### What is expected
Go through the data below and return each line containing the word "plane".

[[ Data listing open ]]

DFT results

8H-carborundum (#186), uniaxial strain ε = -1.5% along [0001] by r²SCAN (remark: without LO-TO splitting) => highest phonon wavenumber at q = 0 (without LO–TO splitting) 988 1/cm [experiment: unstrained SiC (3-layer polytype, F-43m): highest zone-centre phonon 795 cm⁻¹ (Raman)]
Zr2CSn MAX phase by PBEsol (remark: without LO-TO splitting) => highest phonon wavenumber at q = 0 (without LO–TO splitting) 571 1/cm
orthorhombic SrCaNi2Zn (#44), lattice fixed to that of SrCaPd2Zn by PBEsol (remark: without LO-TO splitting) => highest phonon wavenumber at q = 0 (without LO–TO splitting) 222 1/cm
rhombohedral In3AlAs4 (#160) by r²SCAN (remark: without LO-TO splitting) => highest phonon wavenumber at q = 0 (without LO–TO splitting) 358 1/cm
tetragonal Cu4P (#87) by HSE12 (remark: without LO-TO splitting) => highest phonon wavenumber at q = 0 (without LO–TO splitting) 239 1/cm
tetragonal Ag4SnSb (#123) by PET-MAD-S 1.6 (machine-learned potential) (remark: without LO-TO splitting) => highest phonon wavenumber at q = 0 (without LO–TO splitting) 147 1/cm
InAl3Sb2As2 (Cm), +0.8% biaxial strain in the (010) plane by PBEsol (remark: without LO-TO splitting) => highest phonon wavenumber at q = 0 (without LO–TO splitting) 343 1/cm
cubic zinc monoselenide, uniaxial strain ε = +1% along [110] by PBEsol (remark: without LO-TO splitting) => highest phonon wavenumber at q = 0 (without LO–TO splitting) 210 1/cm [experiment: unstrained ZnSe (zinc blende, F-43m): highest zone-centre phonon 205 cm⁻¹ (powder, 300 K, Raman scattering)]
tetragonal KCuCl2 (#122), (001) plane strained biaxially by +1.5% by r²SCAN+D4 (remark: without LO-TO splitting) => highest phonon wavenumber at q = 0 (without LO–TO splitting) 261 1/cm
orthorhombic Cr3Ru (#71) by SevenNet-l3i5 (machine-learned potential) (remark: without LO-TO splitting) => highest phonon wavenumber at q = 0 (without LO–TO splitting) 303 1/cm
tetragonal AgNi2Co3 (#123) by HSE06 (remark: without LO-TO splitting) => highest phonon wavenumber at q = 0 (without LO–TO splitting) 276 1/cm
SrCaAuSb (F-43m), +1.5% uniaxial strain along [100] by PBEsol (remark: without LO-TO splitting) => highest phonon wavenumber at q = 0 (without LO–TO splitting) 156 1/cm
orthorhombic Ge3SiO8 (#71) by r²SCAN (remark: without LO-TO splitting) => highest phonon wavenumber at q = 0 (without LO–TO splitting) 885 1/cm
tetragonal TaZn2Sb (#119) by MACE-MPA-0 (machine-learned potential) (remark: without LO-TO splitting) => highest phonon wavenumber at q = 0 (without LO–TO splitting) 185 1/cm
tetragonal In2CdF4 (#139), (001) plane strained biaxially by +1.2% by rVV10 (remark: without LO-TO splitting) => highest phonon wavenumber at q = 0 (without LO–TO splitting) 344 1/cm
Sn2TeSe4S2 (C2) by LDA (remark: without LO-TO splitting) => highest phonon wavenumber at q = 0 (without LO–TO splitting) 285 1/cm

{"formula": "B3 AlAs", "case": "ε_[001] = -1.6%, uniaxial", "xc": "PBE+D3", "lowest zone-center optical phonon frequency (negative if imaginary) [cm^-1]": 351.6}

[[ Data listing closed ]]

### Solution to this problem
InAl3Sb2As2 (Cm), +0.8% biaxial strain in the (010) plane by PBEsol (remark: without LO-TO splitting) => highest phonon wavenumber at q = 0 (without LO–TO splitting) 343 1/cm
tetragonal KCuCl2 (#122), (001) plane strained biaxially by +1.5% by r²SCAN+D4 (remark: without LO-TO splitting) => highest phonon wavenumber at q = 0 (without LO–TO splitting) 261 1/cm
tetragonal In2CdF4 (#139), (001) plane strained biaxially by +1.2% by rVV10 (remark: without LO-TO splitting) => highest phonon wavenumber at q = 0 (without LO–TO splitting) 344 1/cm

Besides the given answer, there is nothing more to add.